Reed Richards: he's probably
the smartest man in the world. (Well, on Earth-616, at least.) Reed himself has described Hercules-buddy Amadeus Cho as the seventh smartest person in the world, so who does that leave for numbers two through six? Hmmm, let's see...I'd put Doctor Doom at a perpetual number two, and then maybe Bruce Banner, Hank McCoy...then Hank Pym...and then probably Hank Williams. But there's no doubt in my mind that Reed's gumby-brain is top of the pops in his world, because what other man could create quantum portals, thought projectors, super-computers, human-rights-violating mega-prisons, a cure for acne, H.E.R.B.I.E., not to mention a giant robot that could knock Galactus's block off. He also invented the McDLT.
As we've seen in the past, however,
some of Reed Richards's inventions are a little half-baked or possibly hastily rushed into production by drunken gnomes. Witness, for example,
the phone without a 'zero' key. Well, Ben Grimm had himself a good long rocky bellylaugh about that one, but Reed didn't take it personally. He just went back to his lab and created
a super high-tech visi-phone the likes of which was not seen on Earth until Reed leased the patent to Steve Jobs for the iPhone.

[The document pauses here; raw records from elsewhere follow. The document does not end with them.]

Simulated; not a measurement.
{"formula": "La6CoI10", "space_group": "P-1", "property": "relaxed structure and formation energy", "method": {"name": "r²SCAN+rVV10", "program": "dft"}, "notes": ["A learned potential took the relaxation's first steps, and DFT finished it. No distortion of lower symmetry was looked for, except any that an order of spins or orbitals brings, so the crystal may be unstable against one.", "The hull is built from a list of measured and predicted phases of these elements, in the same method. Most of those were relaxed by a learned potential and then loosely by DFT, which in a few left the potential's cell as it was.", "In our tests the cohesive energies of 22 transition metals missed by 0.4 eV per atom on average, and a compound carries its elements' errors in proportion.", "A label such as La1 counts that element's sites, in the structure's order.", "Our list of phases has no other structure of this formula, so none was compared.", "Without a U, the gap in r²SCAN+rVV10 of a compound with moments on an open d shell can be several times too narrow.", "r²SCAN+rVV10 can choose the wrong magnetic order, or give one to a crystal that really has none.", "r²SCAN puts the magnetic metals Cr, Fe and Co too low in energy beside many of their compounds, so this crystal's energy above the hull may be too high."], "values": {"formation_energy_eV_per_atom": -1.467, "energy_above_hull_meV_per_atom": 15, "cohesive_energy_eV_per_atom": 4.11, "band_gap_eV": 0.43, "gap_is_direct": false, "least_direct_gap_eV": 0.46, "density_g_per_cm3": 5.15, "volume_Å3_per_atom": 41.02, "magnetic_order": "antiferromagnetic", "kind_of_order_is_decided_in_this_method": true, "net_moment_μB_per_formula_unit": 0.0, "dimensions_of_bonding": 3, "is_polar": false, "nearest_neighbours_Å": {"La–Co": 2.64, "La–I": 3.16}, "neighbours": {"La1 and La3": "1 Co at 2.91 Å, 5 I at 3.16 to 3.40 Å and 3 La at 3.89 to 4.01 Å", "La2": "1 Co at 2.64 Å, 5 I at 3.26 to 3.43 Å and 4 La (1 at 3.89, 2 at 3.93 and 1 at 3.97 Å)", "Co": "6 La (2 at 2.64 and 4 at 2.91 Å) [octahedron, uneven bonds]", "I1, I2 and I3": "3 La at 3.20 to 3.43 Å", "I4": "2 La at 3.16 and 3.17 Å (79° apart)", "I5": "4 La at 3.32 to 3.36 Å"}, "lowest_mixture_of_other_formulas": [{"formula": "LaI2", "space_group": "P6_3/mmc", "share_of_atoms": 0.706, "formation_energy_eV_per_atom": -1.654, "structure_is_by_analogy": true}, {"formula": "La3CoI3", "space_group": "P2_1/m", "share_of_atoms": 0.275, "formation_energy_eV_per_atom": -1.146, "structure_is_from": "Alexandria"}, {"formula": "Co", "share_of_atoms": 0.02}], "energy_above_that_mixture_meV_per_atom": 15}, "structure": {"cell": {"a": 8.004, "b": 9.81, "c": 10.037, "alpha": 108.48, "beta": 106.33, "gamma": 97.1}, "sites": [["La", "2i", 0.0238, 0.9055, 0.7014], ["La", "2i", 0.1107, 0.7672, 0.0366], ["La", "2i", 0.3649, 0.1797, 0.1363], ["Co", "1a", 0, 0, 0], ["I", "2i", 0.0882, 0.812, 0.3684], ["I", "2i", 0.1996, 0.6315, 0.727], ["I", "2i", 0.2715, 0.4717, 0.0863], ["I", "2i", 0.3781, 0.2782, 0.4721], ["I", "2i", 0.449, 0.0929, 0.8139]], "relaxed_in": "r²SCAN+rVV10", "before_relaxation": {"source": "a guess, made by putting other elements into another crystal's structure, and relaxing or resizing it with learned potentials", "space_group": "P-1", "cell": {"a": 8.168, "b": 9.988, "c": 10.232, "alpha": 107.22, "beta": 105.34, "gamma": 96.42}, "sites": [["La", "2i", 0.0335, 0.9105, 0.7085], ["La", "2i", 0.112, 0.7775, 0.0418], ["La", "2i", 0.3535, 0.1758, 0.1291], ["Co", "1a", 0, 0, 0], ["I", "2i", 0.0855, 0.8163, 0.368], ["I", "2i", 0.2177, 0.6472, 0.7451], ["I", "2i", 0.2514, 0.4621, 0.0805], ["I", "2i", 0.3521, 0.2725, 0.4529], ["I", "2i", 0.4536, 0.0919, 0.8166]]}}, "notes_on_the_results": {"notes": ["Through its 5 I, La1 shares edges with 2 La, and corners with 6 La (La–I–La 74 to 170°). Through its 5 I, La2 shares edges with 2 La, and corners with 7 La (La–I–La 73 to 171°). Through its 5 I, La3 shares edges with 3 La, and corners with 5 La (La–I–La 73 to 171°). That count leaves out Co.", "The formation energy is relative to double hcp La, ferromagnetic fcc Co (lower in r²SCAN+rVV10 than its usual form) and solid I₂.", "The LaI₂ in the mixture lies 9 meV per atom below a measured form, which is in space group I4/mmm (COD 1529708).", "Its gap is called direct or indirect in the zone of the magnetic cell, which is twice as large as the crystal's primitive cell and folds its bands. The calculation leaves out spin–orbit coupling, which may narrow or close its gap. In our tests on 207 iodides, it took 0.2 eV off the gap in the median, and up to 0.5.", "Its bands and formation energy have no values with spin–orbit coupling, since the further runs for that didn't find the crystal's magnetic state again. In r²SCAN+rVV10 their gaps are 0.42 eV with it and 0.43 eV without it, on their own k-mesh."], "on_the_method": {"known_error": "On compounds with a large volume per atom in our tests, it missed measured formation enthalpies by 0.06 eV per atom and volumes by 1.7% on average. Its competing phases and elements may have used any of our builds. Put on one zero, their energies agreed within 0.13 meV per atom in nine of ten, but about one magnetic run in fifty ended in another state."}}, "run_times": {"relaxation_and_ground_state": ["The learned potential PET-OMat, first guess at the structure, which DFT may not use (17 atoms): 6 s on 4 vCPUs (Intel Xeon).", "r²SCAN+rVV10 single point, 24 runs: from 12 s (17 atoms, 3×3×3 k-mesh, light settings) to 2.5 min (17 atoms, 96 k-points, spin-polarised) on 16 vCPUs, summing to 23 min.", "r²SCAN+rVV10 relaxation, 4 runs (spin-polarised): from 98 s (17 atoms, 80 k-points, 2 steps) to 4.5 min (17 atoms, 36 k-points, 8 steps) on 16 vCPUs (Intel Xeon), summing to 11 min.", "r²SCAN+rVV10 single point with band energies, 5 runs (34 atoms, spin-polarised): from 57 s (12 k-points, bands at 13 k-points) to 8.1 min (48 k-points, bands at 68 k-points) on 16 vCPUs (Intel Xeon), summing to 24 min.", "r²SCAN+rVV10+SOC single point with band energies (34 atoms, 12 k-points, bands at 13 k-points): 13 min on 16 vCPUs (Intel Xeon).", "Together these used 19 vCPU-hours."]}}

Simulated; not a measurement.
{"formula": "Rh2ZrIn", "space_group": "Fm-3m", "property": "optical response and colour of a metal", "method": {"name": "r²SCAN", "program": "dft", "known_error": "In our tests on 21 metals, its reflectance near 633 nm missed the measured one by 4 percentage points in the median, but by 19 to 28 in copper, TiN and AuAl₂, and in an earlier test by 38 in VN."}, "notes": ["The spectrum is that of independent particles, without local fields or spin–orbit coupling. The free electrons' damping isn't calculated, but taken as 0.1 eV. The transitions between bands are smeared by 0.1 eV, and their lifetimes, which would smooth peaks and dips, are left out.", "A reflectance is a flat surface's at normal incidence, and the colour is that of its mirror reflection in daylight. They and ε are means over polarisations. The film is free-standing and has that mean ε, and the sunlight is AM1.5G. The sphere is far smaller than the wavelength, and a value for a range is a mean over photon energy. The dip is the lowest clear local minimum from 390 to 750 nm, and its place is only rough.", "These are the figures of the magnetic order that is given, and can change much with that order. The plasma energy and colour can be far off if the moments are false.", "The lowest plasmon is taken as the first energy at which ε₁ rises through zero with an ε₂ under 2, or under 5 if that zero is sharp. The strongest peak of energy loss can lie far higher. Over 8 eV ε₁ often grazes zero, so the plasmon can be many eV wide, and another zero could have counted. Its energy hasn't been tested against measurement."], "caution": "The crystal's structure or ground state is in some doubt; see the notes after the results.", "structure": {"cell": {"a": 6.471}, "sites": [["Rh", "8c", 0.25, 0.25, 0.25], ["Zr", "4a", 0, 0, 0], ["In", "4b", 0.5, 0.5, 0.5]], "relaxed_in": "r²SCAN", "starting_structure": "a calculated one from the Open Quantum Materials Database"}, "values": {"unscreened_plasma_energy_of_free_electrons_eV": 4.35, "lowest_plasmon_eV": 13.82, "interband_onset_eV": null, "reflectance_percent": {"450 nm": 47, "550 nm": 38, "633 nm": 45, "650 nm": 47}, "permittivity_at_633_nm": {"ε1": 3.3, "ε2": 14}, "dip_in_reflectance": {"wavelength_nm": 570, "reflectance_percent": 36}, "interband_ε2": {"0.5 eV": 7.3, "0.75 eV": 13, "1 eV": 24, "1.25 eV": 21, "1.5 eV": 17, "2 eV": 13, "3 eV": 20, "5 eV": 11}, "colour_CIELAB": {"L*": 69, "a*": 4, "b*": -8, "C*": 9}, "sunlight_absorbed_by_an_opaque_piece_percent": 51, "daylight_through_a_10_nm_film_percent": 34, "absorption_of_a_small_sphere_in_water_um2_per_um3": {"400 to 700 nm": 9.9, "700 to 1350 nm": 5.7}, "mean_interband_ε2_from_800_to_2500_nm": 17}, "ground_state": {"method": "r²SCAN", "program": "dft", "energy_above_hull_meV_per_atom": 25, "magnetic_order": "ferromagnetic", "kind_of_order_is_decided_in_this_method": false}, "notes_on_the_results": {"notes": ["The mean ε₁ first rises through zero at 0.75 eV, but with an ε₂ of 17 that is too damped to count as a plasmon. The lowest zero that is sharp, or has little loss, is the plasmon at 13.82 eV.", "Up to 8 eV, the mean ε₂ of the transitions between bands has local peaks of 25 at 1.1 eV, 23 at 3.2 eV and 19 at 4.4 eV. It is already over 1 at 0.3 eV, the lowest energy that is looked at, so no onset is given. A clear window, in which it stays under 1 just above the plasmon, is looked for only where the plasmon lies under 5 eV.", "Between 0.5 and 5 eV, a small sphere of it in water absorbs with its most prominent peak at 2.03 eV, where its cross-section for each volume is 13 μm² per μm³ and ε is 4.4 + 12i. By 5 eV that cross-section has risen further, to 48. The sphere's plasmon needs ε₁ near −3.5 and a small ε₂.", "The remaining notes are on the crystal's structure and ground state.", "The crystal lies 25 meV per atom above another structure of this formula, one from OQMD in space group I4/mmm.", "The magnetic order is undecided, since the lowest states are too close to rank with confidence. DFT often gives a metal weak moments that the real one lacks, so this one's may not be real."]}, "run_times": {"this_property": ["r²SCAN single point with independent-particle optics (4 atoms, 15×15×15 k-mesh, 67 bands, k·p interpolation between the k-points, spin-polarised): 60 s on 4 vCPUs (Intel Xeon)."]}}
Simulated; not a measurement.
{"material": "amorphous Y₃Al₅O₁₂", "nominal_atomic_percent": {"Al": 25.0, "O": 60.0, "Y": 15.0}, "how_its_cells_were_made": "The learned potential PET-MAD-S 1.6 cooled 6 melts of about 100 atoms (starting temperature 3500 to 4000 K) at 77 to 89 K/ps, with its pressure corrected to DFT's, to 45% of their starting temperature, and then to 300 K in a few ps. VASP, in r²SCAN+rVV10 without spin, then relaxed each glass's atoms and volume at 0 K. Springs kept the hot anions from pairing. So fast a quench leaves more disorder than a real glass has, and the composition may really crystallise or unmix.", "cell": "Number 6 of 6. One cell's values scatter about the glass's.", "atoms_in_the_cell": {"Al": 25, "O": 60, "Y": 15}, "structure": {"method": "A learned potential's quench, last relaxed in r²SCAN+rVV10 by our DFT code.", "cubic_cell_side_angstrom": 10.77, "positions_angstrom": {"Al": [[7.46, 7.55, 1.16], [9.41, 0.56, 8.32], [1.38, 2.92, 3.42], [8.05, 8.18, 4.22], [2.59, 2.58, 0.69], [1.86, 7.73, 7.88], [6.19, 1.93, 0.77], [4.07, 5.87, 8.73], [0.68, 2.2, 9.12], [7.82, 10.7, 10.49], [2.58, 9.57, 4.22], [2.2, 2.39, 6.35], [0.24, 4.81, 0.2], [2.9, 5.21, 1.77], [8.85, 0.39, 4.43], [0.35, 10.63, 6.05], [9.73, 9.48, 1.85], [4.3, 7.24, 0.78], [3.28, 10.34, 7.09], [7.92, 4.51, 0.82], [0.95, 7.34, 1.53], [6.76, 2.73, 3.42], [7.95, 9.4, 7.02], [9.8, 6.68, 6.44], [7.5, 3.1, 8.75]], "O": [[0.95, 9.68, 4.76], [1.99, 4.29, 0.58], [4.19, 4.15, 8.61], [4.82, 6.92, 9.89], [8.78, 2.15, 7.97], [7.7, 1.68, 4.46], [9.65, 4.19, 1.2], [1.05, 8.72, 9.07], [8.08, 1.43, 0.58], [2.15, 1.96, 4.64], [1.4, 2.0, 1.85], [3.29, 10.6, 2.96], [10.03, 1.13, 5.49], [9.54, 0.14, 2.83], [0.63, 6.43, 2.98], [10.42, 3.19, 3.56], [2.41, 4.35, 3.21], [1.77, 0.42, 6.94], [3.14, 7.94, 4.21], [5.29, 3.29, 4.26], [5.89, 1.2, 2.55], [3.3, 8.55, 7.37], [2.37, 6.22, 8.59], [10.14, 4.94, 5.82], [4.6, 5.55, 1.6], [2.43, 4.26, 6.17], [5.79, 7.96, 1.55], [8.52, 7.76, 7.3], [0.62, 9.07, 1.39], [6.33, 2.17, 9.65], [9.86, 10.04, 7.22], [9.74, 6.01, 8.23], [0.14, 3.77, 9.61], [7.97, 10.35, 8.74], [6.12, 10.51, 0.04], [9.03, 9.56, 0.26], [8.12, 9.7, 5.15], [6.2, 9.11, 7.21], [3.92, 10.19, 5.44], [3.72, 9.06, 0.29], [4.3, 2.19, 0.61], [0.0, 6.56, 0.22], [9.23, 7.08, 4.81], [6.48, 7.5, 4.3], [10.56, 0.78, 9.63], [7.65, 7.45, 10.17], [0.85, 2.65, 7.45], [7.73, 4.47, 9.87], [2.6, 6.89, 1.26], [0.84, 7.06, 6.57], [3.96, 2.01, 6.69], [7.74, 5.94, 1.82], [5.24, 6.28, 7.41], [7.71, 4.23, 4.09], [3.83, 10.65, 8.74], [8.47, 8.39, 2.48], [2.18, 1.76, 9.95], [6.84, 3.4, 1.69], [4.38, 5.82, 4.92], [7.06, 4.01, 7.27]], "Y": [[9.56, 5.31, 3.46], [8.89, 3.1, 5.82], [2.12, 6.08, 4.72], [9.74, 7.97, 9.41], [4.88, 7.88, 5.75], [1.93, 10.14, 10.38], [4.29, 2.06, 9.02], [5.9, 5.53, 3.36], [7.3, 6.09, 8.38], [4.8, 4.22, 6.34], [0.82, 4.85, 7.69], [5.01, 10.0, 1.85], [4.24, 1.34, 4.33], [5.29, 9.08, 9.22], [9.9, 2.0, 1.68]]}}, "density": {"method": "The volume that VASP's r²SCAN+rVV10 gave after the learned potential's quench.", "known_error": "It was 4% from the measured density (root mean square) in 45 oxide glasses and dense films.", "g_per_cm3": 3.95}, "thermal_conductivity": {"method": "Calculated by the harmonic theory of Allen and Feldman, in r²SCAN+rVV10 without spin, by our plane-wave PAW DFT code. That relaxed the cell's atoms again at its volume, to 0.003 eV/Å, and found its force constants by perturbation theory, at 500 eV and Γ. They were interpolated to 4×4×4 wavevectors, with the long-ranged forces of the Born charges. A mode's diffusivity sums its couplings to the others by the heat flux, and we gave that sum's delta function a Gaussian's standard deviation of 1.3 meV, which is four spacings of the lower half of the modes. The modes have Bose–Einstein statistics, and the structure is frozen at every temperature. Anharmonicity, the long free paths of sound waves, any electrons' heat and a film's interfaces are left out.", "known_error": "It usually reads low, and it failed its check on films. For about 55 bulk oxide glasses at room temperature, it gave a median 0.8 of the measured value, and 0.65 to 1.1 for eight in ten. About a quarter of those were measured as diffusivities, which we multiplied by our own heat capacities. For 19 oxide and nitride films the median was 0.8 too, but that range was 0.5 to 1.6, and it predicted the changes between one laboratory's films no better than assuming none. In–Zn and In–Ga–Zn oxides read 0.45 to 0.75, and no oxide of Hf or Zr could be checked. Other temperatures are nearly unchecked, and the cold values can be much lower still, as Si₃N₄'s was at 100 K.", "at_300_k_w_per_m_k": 0.992, "along_x_y_and_z_at_300_k_w_per_m_k": [0.991, 1.03, 0.951], "by_temperature_w_per_m_k": {"100 K": 0.459, "150 K": 0.66, "200 K": 0.808, "250 K": 0.914, "300 K": 0.992, "400 K": 1.09, "500 K": 1.15, "600 K": 1.18}}, "dielectric_response": {"method": "Perturbation theory in r²SCAN+rVV10 by our DFT code, on a shifted 2×2×2 mesh, with the ions' part from the harmonic modes at Γ. One soft mode can dominate that part in a cell.", "known_error": "These weren't themselves checked against measurements. In 356 oxide cells both constants were a median 2% above those of a method in VASP, whose static constant erred by about 25% against measured oxides. That one was 1.6 to 1.8 times too high for five of nine films with much La or Zr, and only 0.4 to 0.6 of the four highest measured constants, those of Nb₂O₅, SrTa₂O₆, LaLuO₃ and a bismuth borate.", "electronic_dielectric_constant": 3.21, "static_dielectric_constant": 10.9, "mean_born_charges_e": {"Al": 2.7, "O": -2.03, "Y": 3.61}}, "run_times": ["r²SCAN+rVV10 relaxation, perturbation theory with a field and Allen–Feldman sums in our DFT code (100 atoms): 394 s on 16 vCPUs (AMD EPYC)."]}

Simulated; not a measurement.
{"formula": "LiIn2VCl5", "space_group": "Cmc2_1", "property": "effective masses", "method": {"name": "r²SCAN+U+rVV10 without spin–orbit coupling or phonons, as the bare bands' conductivity masses, averaged over each edge's carriers at 300 K", "program": "The DFT code and BoltzTraP2 26.3.1", "known_error": "We have no test on magnets, whose masses depend strongly on the functional and the U."}, "notes": ["A carrier's mass is the harmonic mean over directions.", "The distance to the next band is the least at one k-point, among the states within 0.1 eV of the edge.", "A density-of-states mass is that of one band with both spins which would hold as many carriers.", "Spin–orbit coupling on its heavy atoms can change the masses markedly.", "The moments are held in their order, which a real crystal may have lost at 300 K. Another order, even of nearly the same energy, can halve or double a heavy mass.", "Values are capped at 50 mₑ. A heavier mass is only rough, and the interpolation's noise can make it far too light.", "These masses can depend strongly on the U, and with the same U two codes differed by a quarter in one of our tests. Real carriers in such a crystal may hop as small polarons, which are left out.", "Coordinates of k are in the reciprocal axes of the conventional cell.", "The remaining notes are on the crystal's structure and ground state.", "In our tests on five chlorides and bromides, the gap in r²SCAN with a U was up to 1.5 eV too narrow.", "r²SCAN+U+rVV10 can choose the wrong magnetic order, or give one to a crystal that really has none."], "caution": "The crystal's structure or ground state is in some doubt; see the notes after the results.", "values": {"electron_mass_mₑ": 0.57, "electron_masses_by_direction_mₑ": {"along a": 0.24, "along c": 0.91, "along b": "over 50"}, "electron_density_of_states_mass_mₑ": 1.6, "effective_density_of_conduction_states_at_300_K_per_cm3": 5.1e+19, "conduction_bottom_at": "zone-boundary point k = (0.5, 0.5, 0)", "distance_to_the_next_conduction_band_of_its_spin_eV": 0.24, "distance_to_the_conduction_bottom_of_the_other_spin_eV": 0.0, "hole_mass_mₑ": 2.5, "hole_masses_by_direction_mₑ": {"along c": 1.8, "along a": 2.0, "along b": 7.4}, "hole_density_of_states_mass_mₑ": 1.7, "effective_density_of_valence_states_at_300_K_per_cm3": 5.8e+19, "valence_top_at": "Γ", "distance_to_the_next_valence_band_of_its_spin_eV": 0.03, "distance_to_the_valence_top_of_the_other_spin_eV": 0.53}, "structure": {"cell": {"a": 3.781, "b": 17.667, "c": 13.37}, "sites": [["Li", "4a", 0, 0.0593, 0], ["In", "4a", 0, 0.3684, 0.1398], ["In", "4a", 0, 0.3968, 0.7776], ["V", "4a", 0, 0.2915, 0.4277], ["Cl", "4a", 0, -0.0026, 0.1505], ["Cl", "4a", 0, 0.1507, 0.4508], ["Cl", "4a", 0, 0.1903, 0.0523], ["Cl", "4a", 0, 0.2222, 0.8057], ["Cl", "4a", 0, 0.4344, 0.3986]], "relaxed_in": "r²SCAN+U+rVV10 (U = 1 eV on V)", "starting_structure": "a calculated one from the Alexandria database"}, "ground_state": {"method": "r²SCAN+U+rVV10", "program": "dft", "energy_above_hull_meV_per_atom": 41, "magnetic_order": "ferromagnetic", "kind_of_order_is_decided_in_this_method": false}, "notes_on_the_results": {"notes": ["Electrons, whose edge lies at the zone-boundary point k = (0.5, 0.5, 0): 0.24 mₑ along a, 0.91 along c and 130 along b, with a harmonic mean of 0.57. Their density-of-states mass, that of one band with both spins which would hold as many carriers as all their valleys do, is 1.60 mₑ. At the edge's own wavevector, the next band of its spin lies 0.52 eV higher. Among the states within 0.1 eV of the edge, that vertical distance falls to about 0.24 eV. The other spin's edge lies at about the same level.", "The remaining notes are on the crystal's structure and ground state.", "The magnetic order is undecided, since the lowest states are too close to rank with confidence.", "The gap depends on the order: in r²SCAN+U+rVV10 and on the same k-points, another state, with opposed spins and no net moment, has a gap that is 0.11 eV wider."]}, "run_times": {"this_property": ["r²SCAN+U+rVV10 single point with band energies, 7 runs (18 atoms, 120 k-points, spin-polarised): from 12 s (bands at 1 k-point) to 2.6 min (bands at 320 k-points) on 16 vCPUs, summing to 9.7 min.", "BoltzTraP2, band interpolation and Boltzmann transport (18 atoms, 10 bands, 710 irreducible k-points): 20 s on 4 vCPUs (Intel Xeon).", "Together these used 2.6 vCPU-hours."]}}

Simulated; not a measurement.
{"formula": "BaGe3", "space_group": "P6_3/mmc", "property": "orbital make-up of the electronic states", "method": {"name": "r²SCAN, with Löwdin's projections of the states", "program": "our DFT code", "known_error": "In our tests on 61 crystals, our DFT code and VASP agreed within 0.05 eV on a centre and 1 point on a share nine times in ten, but another choice of orbitals often changes a share by 10 to 60% of itself, and typically moves a centre by 0.1 eV, or by 0.3 for an early metal's d and 0.7 for a metal's p."}, "notes": ["Our DFT code projects the states on free atoms' orbitals, made orthogonal by Löwdin's method, and our own script averages over energy, so counts and shares are approximate.", "A shell's centre is the mean energy of the middle 80% of its filled states, over all its element's atoms, and its marks are the means around their 10% and 90% points. Its count includes its share of the bonds, so a formally empty shell has one too.", "Energies are from the Fermi level, and states are counted down to −17 eV. A shell may have gaps between its marks, so its centre is a mean and needn't be a level. Weight in a distant band can pull a mark far out, and the centre too.", "Densities of states are of both spins, and are converged to about 5%, except beside narrow peaks and in dips. Those at the Fermi level are averaged over about 0.1 eV, so beside a steep edge they take in its tail.", "The rest of the states lies in shells that aren't named, such as most elements' outer s, or in no orbital, as between the atoms. Most metals' empty p shells aren't projected on, so their neighbours' counts and shares take in part of that weight.", "The empty d shell of Ba is projected on for the shares, and not for the counts.", "The d shell of Ba is wide enough to take in part of the neighbours' states, so its weight at the Fermi level can be too high.", "These states are calculated without spin–orbit coupling, which would split Ba 5p."], "caution": "The crystal's structure or ground state is in some doubt; see the notes after the results.", "values": {"filled_shells": {"Ba 5p": {"electrons_per_atom": 6.0, "centre_eV": -14.0, "lower_mark_eV": -14.2, "upper_mark_eV": -13.2}, "Ge 4s": {"electrons_per_atom": 1.6, "centre_eV": -7.88, "lower_mark_eV": -12.0, "upper_mark_eV": -3.4}, "Ge 4p": {"electrons_per_atom": 2.8, "centre_eV": -3.19, "lower_mark_eV": -9.5, "upper_mark_eV": -0.8}}, "states_at_the_fermi_level_per_eV_per_atom": 0.34, "mean_states_per_eV_per_atom_in_ranges_from_the_fermi_level": {"−1.5 to 0 eV": 0.36, "−0.3 to 0 eV": 0.28, "0 to 0.3 eV": 0.36, "0 to 1.5 eV": 0.36}, "shares_at_the_fermi_level_percent": {"Ge 4p": 67, "Ba 5d": 19, "Ge 4s": 11, "the rest": 3}, "states_at_the_fermi_level_per_eV_per_atom_of_its_element": {"Ba 5d": 0.26, "Ge 4s": 0.048, "Ge 4p": 0.3}}, "structure": {"cell": {"a": 6.851, "c": 5.129}, "sites": [["Ba", "2c", "1/3", "2/3", 0.25], ["Ge", "6h", 0.8746, 0.7492, 0.25]], "relaxed_in": "r²SCAN", "starting_structure": "a calculated one from the Materials Project"}, "ground_state": {"method": "r²SCAN", "program": "our DFT code", "energy_above_hull_meV_per_atom": 83, "magnetic_order": "none"}, "notes_on_the_results": {"notes": ["Within 1.5 eV of the Fermi level the density of states, per eV and atom and averaged over about 0.1 eV, is highest (0.52) at the upper end of that range. Within 1.5 eV of the Fermi level it is lowest (0.26) at +0.65 eV.", "The remaining notes are on the crystal's structure and ground state.", "Learned potentials relaxed some other structures of this formula and put them higher, and DFT didn't calculate them, so one may still be lower."]}, "run_times": {"this_property": ["Our DFT code, r²SCAN single point with density of states, 2 runs (8 atoms, 252 k-points, 1,573-point k-mesh for the density of states): 20 s each on 4 vCPUs (AMD EPYC).", "Of these, the runs added for the analysis of the shells (methods run: r²SCAN) used 80 vCPU-seconds.", "Of these, the runs added for the analysis of the Fermi level (methods run: r²SCAN) used 80 vCPU-seconds.", "A calculation may also rest on runs that weren't added for it."]}}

Panel from Fantastic Four #56 (November 1966), script by Stan Lee, pencils by Jack Kirby, inks by Joe Sinnott, letters by Artie Simek
So what
is the Space-Time Research Visi-Phone? Is it a quantum-powered communicator to other dimensions? Is it a futuristic recording device so Ben can watch and re-watch his favorite episodes of
Monty Python's Flying Circus?
Does it allow Reed-616 to gossip with Reed-617? Actually, no. It's an electronic viewscreen to the Space Time Room, another one of Reed's labs in the Baxter Building. In other words, this impressive piece of KirbyTech is just for peering into the next room. Reed has invented...
the window.
But it's not
really the Space-Time Research Visi-Phone that's the impressive thing here...it's
this:
Reed Richards has invented the pad of paper and pencil you keep by the telephone.
He's even invented the personalized note-pad.
But that's Reed Richards for you! Always inventing things that are almost, but not quite, entirely unlike useful things. You may scoff, go ahead! But why
shouldn't he invent? After all, it's not exactly
rocket science!


Um.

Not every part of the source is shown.